BRUSSELS - The Serbian authorities should provide alternative homes and
compensation for 47 Roma families forcibly evicted in Belgrade on April
3, 2009, from housing considered substandard, Human Rights Watch and
the European Roma Rights Centre said today in a letter to the Serbian government.

Police forcibly evicted 128 Romani individuals living in Novi
Beograd's Block 67, a poor neighborhood populated by the displaced,
including women and children, and destroyed much of their personal
property. Residents were told the day before the eviction that they had
15 days' notice before being forced out. The police came with
bulldozers the next day, leaving the families homeless.

"It's a scandal that the government left these families on the
street," said Wanda Troszczynska, Western Balkans researcher at Human
Rights Watch. "Serbia needs to get these people rehoused now, and make
sure that other Roma families don't suffer the same fate."

The Serbian government should compensate the families involved for
lost property and other damage associated with the forced eviction and
destruction of property, Human Rights Watch said. It should also ensure
that other Roma families are protected from forced eviction and that
any future actions in relation to evictions are carried out in
accordance with Serbia's international obligations, including
assistance finding adequate housing.

Although the evicted persons were told that alternative
accommodation in containers was available in the Boljevci settlement in
the Municipality of Surčin, residents in Boljevci forcibly prevented
the evicted individuals from making use of this housing. As a result,
the evicted Roma, including children, were forced to sleep outside
without any shelter on the night of the eviction. At least 12 families
remain homeless. Further evictions are planned for an unspecified date.
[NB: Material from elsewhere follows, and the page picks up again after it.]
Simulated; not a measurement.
{"formula": "BiAsO3", "space_group": "P2_1/c", "property": "refractive index and optical absorption", "method": {"name": "r²SCAN+rVV10 by independent particles, moved to HSE06's gap, without excitons, local fields, phonons or spin–orbit coupling", "program": "dft", "known_error": "In our tests on 54 crystals with direct gaps over 1.2 eV, it missed the refractive index measured below the gap by 3% on average, while Abbe numbers were about a quarter too high, and absorption near the edge was often only half the measured."}, "notes": ["Local fields would lower the index and the absorption most for light polarised perpendicular to its layers. In our tests on four layered semiconductors, that index less the one within the layers was 0.2 to 0.6 too high, so a large birefringence may be half the real one, and a small one many times too small or of the wrong sign. If p, d or f levels of Bi form a band edge, spin–orbit coupling mixes them, which can brighten a weak or forbidden transition, though not one that parity forbids, and can shrink the spread between polarisations.", "The onsets share the error of HSE06's gap. In our tests on 56 compounds of Tl, Pb or Bi, HSE06 without spin–orbit coupling missed the measured gap by 0.5 eV on average, and was usually too wide.", "Coordinates of k are in the reciprocal axes of the conventional cell.", "The remaining notes are on the crystal's structure and ground state.", "Without spin–orbit coupling, a wide gap in r²SCAN+rVV10 of an oxide of Bi is typically within about 10% of the measured edge of absorption.", "With spin–orbit coupling a gap in r²SCAN+rVV10 is usually too narrow, so it needn't be nearer the real one than the gap without."], "caution": "Some of these results are doubtful; see the notes after them.", "structure": {"cell": {"a": 4.479, "b": 12.333, "c": 6.717, "beta": 126.4}, "sites": [["Bi", "4e", 0.195, 0.1465, 0.1725], ["As", "4e", 0.2698, 0.0793, 0.727], ["O", "4e", 0.0474, 0.5736, 0.6963], ["O", "4e", 0.0908, 0.1907, 0.5185], ["O", "4e", 0.3999, 0.6504, 0.494]], "relaxed_in": "r²SCAN+rVV10", "starting_structure": "a calculated one from the Alexandria database"}, "values": {"refractive_index_at_long_wavelengths": 2.23, "electronic_permittivity": 4.99, "refractive_index_at_589_nm": 2.32, "refractive_index_at_589_nm_by_polarisation": {"at 51° from c": 2.29, "at 14° from a": 2.32, "along b": 2.33}, "birefringence_at_long_wavelengths": 0.027, "birefringence_at_589_nm": 0.038, "abbe_number": 21, "onset_of_direct_absorption_at_1_per_μm_eV": 4.08, "onset_above_band_gap_eV": 0.49, "onset_of_direct_absorption_at_10_per_μm_eV": 4.37, "direct_absorption_at_589_nm_per_μm": 0, "efficiency_of_an_ideal_solar_cell_0.5_μm_thick_by_direct_absorption_percent": 0.0}, "ground_state": {"method": "r²SCAN+rVV10", "program": "dft", "energy_above_hull_meV_per_atom": 0, "magnetic_order": "none"}, "notes_on_the_results": {"notes": ["Every transition is moved up by 0.66 eV, which makes the least direct gap 4.07 eV, as in HSE06. The band gap in HSE06 is 3.59 eV, and without phonons nothing is absorbed between the two.", "The transition across r²SCAN+rVV10's least direct gap, at a point near k = (0.4, 0.02, −0.33), is weak: its Kane energy 2|p|²/m is 0.11 eV, as a mean over polarisations. The first transition at that point whose mean Kane energy is 1 eV or more lies 0.06 eV higher.", "Some polarisation reaches 1 per μm at 4.07 eV, and at 4.20 eV all of them do, a spread of 0.13 eV. The first polarisation lies along b and the last at 10° from c, 90° apart.", "Up to 11 eV, the mean ε₂, smoothed, has a peak of 7.2 at 6.6 eV.", "Spin–orbit coupling, which is left out, narrows the least direct gap by 0.50 eV, and may move the onsets by as much."]}, "run_times": {"this_property": ["HSE06 single point with band energies, 2 runs (20 atoms, 30 k-points): 33 s (bands at 1 k-point) and 41 s (bands at 6 k-points) on 16 vCPUs (AMD EPYC).", "r²SCAN+rVV10 single point with independent-particle optics (20 atoms, 60 k-points, 63 empty bands): 9.7 min on 4 vCPUs (AMD EPYC).", "r²SCAN+rVV10 single point with independent-particle optics (20 atoms, 60 k-points, 1 k-point for the optics, 33 empty bands): 29 s on 16 vCPUs (AMD EPYC).", "Together these used 66 vCPU-minutes."]}}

Currently holding the presidency of the Roma Decade of Inclusion,
which is an initiative of European governments to improve the
socioeconomic status and social inclusion of Roma, Serbia is obliged
under international law to protect people from forced eviction. The
letter calls on the Serbian government to ensure that Romani
communities in similarly precarious positions are afforded appropriate
protections against arbitrary forced evictions, and to provide adequate
alternative housing to those subject to eviction.